Innovating Guest Services With Voice-Controlled Amenities and Personalized Recommendations 

Client

Our client, an emerging hotel chain, sought to elevate guest experiences by implementing cutting-edge technology in their rooms. They needed a robust wake word detection system that would enable their guests to effortlessly control room amenities like lighting, temperature, and entertainment systems. Additionally, they wanted to integrate voice-activated concierge services to offer personalized recommendations and instant access to hotel information, ensuring unparalleled service excellence throughout their stay.

Challenges

  • Build an end-to-end wake word detection system to detect the presence of a custom wake word in a continuous audio stream.
  • The system should accurately detect words in diverse acoustic environments, including noisy backgrounds or echo-prone spaces.
  • The system should be generalized well across various user voices, accents, and speech patterns.

Approach

  • Used DNN-based, pre-trained multilingual embedding model which is trained on 760 frequent words from nine languages using the following datasets:
    • MLCommons Multilingual Spoken Words
    • Common Voice Corpus
    • Google Speech Commands for background noise samples 
  • Adopted a few-shots transfer learning approach, to create a five-shot keyword spotting context model.
  • Few-shot learning framework enables the pre-trained model to generalize over the new categories of data.

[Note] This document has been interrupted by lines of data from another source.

First-principles data

| formula | symmetry | system | functional | WF [eV] |
|---|---|---|---|---|
| SrMg5Ge2 | Immm | (103) surface | LDA | 4.03 |
| orthorhombic YScAl | Cmcm, No. 63 | (010) surface plane | r2SCAN | 3.46 |
| monoclinic NbW4 | C2/m, No. 12 | (20-1) surface plane | r2SCAN | 4.29 |
| W2CuAl5 | P4/mmm | (112) surface | r2SCAN | 4.55 |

DFT results

FrYPo2 (No. 194), neutral H interstitial (H_i), 32-atom host supercell
functional: B1WC
remark: doubtful: the moment doesn't fit the electron count, so bands are partly filled on this k-mesh
calculated widest gap near the Fermi level: 0.919 eV
calculated gap between filled and empty levels: 0.000 eV
net spin moment of the cell: 0.500 μB
largest spin moment on one atom: 0.075 μB

Ti3Mo2Pt (No. 65)
functional: MS-PBEl
remark: doubtful: it includes the strain energy of another functional's geometry
formation energy: -0.5 eV per atom

LuScH2O2Se2 (Pm)
functional: PBEsol
hole mass (harmonic mean over directions): 0.658 m_e
energy of mixing from LuHOSe and ScHOSe in the P21/m structure: 5.928 meV/atom

(100)-oriented Li4CuNCl2 surface (No. 71), film thickness 9.0 Å
functional: HISS
calculated band gap: 1.1 eV

(100)-oriented Fe5Ga surface (No. 12), film thickness 13.8 Å
functional: HSE06
density of states within about 0.2 eV of the Fermi level: 0.303 states/eV per atom
spin polarisation near the Fermi level: -15.64 %
largest spin moment on one atom: 3.148 μB

CuSiO3 (No. 51)
functional: PBEsol+DMFT
remark: not the ground state
largest lasting moment of a d shell in the paramagnet: 0.856 μB
largest instantaneous moment of a d shell: 0.936 μB

UWN4 (No. 123)
functional: WC
remark: doubtful: it includes the strain energy of another functional's geometry
energy of mixing from UN2 and WN2 in the Fm-3m structure: 76.32 meV/atom

FrCuCl3 (No. 15), neutral vacancy on the Fr sublattice (VFr), 30-atom host supercell
functional: HSE06
calculated widest gap near the Fermi level: 2.706 eV
calculated gap between filled and empty levels: 0.327 eV
net spin moment of the cell: 7 μB
largest spin moment on one atom: 0.729 μB

CuTaVO6 (No. 1)
functional: SCAN0
remark: not the ground state; doubtful: the cells may differ in a second way, such as a distortion that only some of them made, so their differences needn't come from the stated change
calculated band gap: 3.9 eV

(100)-oriented CaTl2Br4 surface (No. 12), film thickness 6.1 Å
functional: HSE06+BSE
binding energy of the lowest direct exciton: 1.496 eV
energy of the lowest bright exciton: 2.920 eV

W2Se3Te, S substituting for Se (site 1 of 3) in a sheet, 16.7% S
functional: PBEsol
remark: doubtful
ionization energy: 5.1 eV

Y2NBi (No. 129)
functional: r2SCAN
lattice constant a: 4.546 Å
lattice constant c: 9.062 Å
density: 7.108 g/cm³
mean distance to the nearest neighbour: 2.503 Å
mean distance from Y to its nearest neighbour: 2.293 Å

MgV2O4 (No. 141), Nb dopant on a Mg site (Nb_Mg), substituted fraction x = 1/4
functional: HSE06
remark: not the ground state; doubtful: the run may have ended in a false, metastable or unconverged electronic or spin state
spin polarisation near the Fermi level: 98.96 %

(110)-oriented Mo3Ge2Si4 surface (No. 139), film thickness 9.1 Å
functional: BEEF-vdW
work function: 4.4 eV

Cs2GeF2Cl4 (No. 139)
functional: HSE06
lattice constant a: 7.224 Å
lattice constant c: 10.29 Å
density: 3.204 g/cm³
mean distance to the nearest neighbour: 2.431 Å
shortest distance between two atoms: 1.794 Å

Ti3ZnN (No. 221), neutral B interstitial (B_i), relative to the pure elements, supercell of 35 atoms
functional: PBEsol
formation energy: 0.4 eV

formula & symmetry & theory & remark & result \\
\hline
Rh5Pt & Cmmm & HSE06 hybrid DFT & without LO-TO splitting & top optical phonon 240 cm⁻¹ \\
RbICl$_2$ & P6$_3$/mmc & HSE06 hybrid DFT & - & calculated smallest direct gap 3.500 eV; hole mass (harmonic mean over directions) 2.319 m_e \\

Computed values

Crystal, Symmetry, Method, Computed smallest direct gap [eV]
ordered Cd0.5Mg0.5O, I-42d, DFT (LDA), 1.131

We ran DFT (PBEsol) on GaAs (at 6 GPa) and found that its cell parameter a is 5.525 Å, its ρ_calc is 5.697 g/cm^3, its ⟨d_NN⟩ is 2.392 Å, its smallest first-neighbour distance of arsenic is 2.392 Å, its distance from arsenic to the furthest atom in its first coordination sphere is 2.392 Å and its volumetric change is -7.028 %. Experimentally, GaAs (F-43m) at ambient pressure has a density of 5.3169 g/cm³ (single crystal, 298 K). Experimentally, GaAs (zincblende, F-43m) at ambient pressure has a = 5.654 Å.
We ran GLLB-SC on strontiofluorite (SrF2) and found that its computed band-gap energy is 12.95 eV.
{"compound": "orthorhombic Al4Mn3", "space_group": "Immm", "method": "r2SCAN", "root-mean-square Fermi velocity [10⁵ m/s]": 3.20, "plasma frequency along a [eV]": 2.39, "plasma frequency along b [eV]": 3.89, "plasma frequency along c [eV]": 3.00}
{"compound": "L21 Ni2SnZr", "method": "r2SCAN", "root-mean-square Fermi velocity [10⁵ m/s]": 4.38, "plasma frequency along a [eV]": 4.00, "plasma frequency along b [eV]": 4.00, "plasma frequency along c [eV]": 4.00}
{"compound": "trigonal Al2CoRu2Ti", "space_group": "P-3m1", "method": "r2SCAN", "root-mean-square Fermi velocity [10⁵ m/s]": 4.57, "plasma frequency along a [eV]": 4.07, "plasma frequency along b [eV]": 4.07, "plasma frequency along c [eV]": 3.32}
{"compound": "orthorhombic Cu9Ni2Y3", "space_group": "Immm", "method": "r2SCAN", "root-mean-square Fermi velocity [10⁵ m/s]": 4.32}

This helps in faster fine-tuning of the context model. 
  • Treated the wake word detection as a classification problem that separates the input as target word, unknown word, and background.
  • Fine-tuned the model with only five custom target keyword samples and 5000 non-target examples to classify a custom target keyword irrespective of the language.
  • Extracted MFCC features from the input audio data
  • The softmax layer identifies the custom wake word and classifies it as the target word.

Impact

  • Achieved an accuracy of 97% in detecting the custom wake words from speech.
  • Achieved 99.9% uptime during stress testing and system performance evaluation, ensuring scalability and reliability.
  • Increase in guest satisfaction scores by 23% following system implementation.
  • Seamlessly integrated wake word detection and concierge services with existing hotel systems.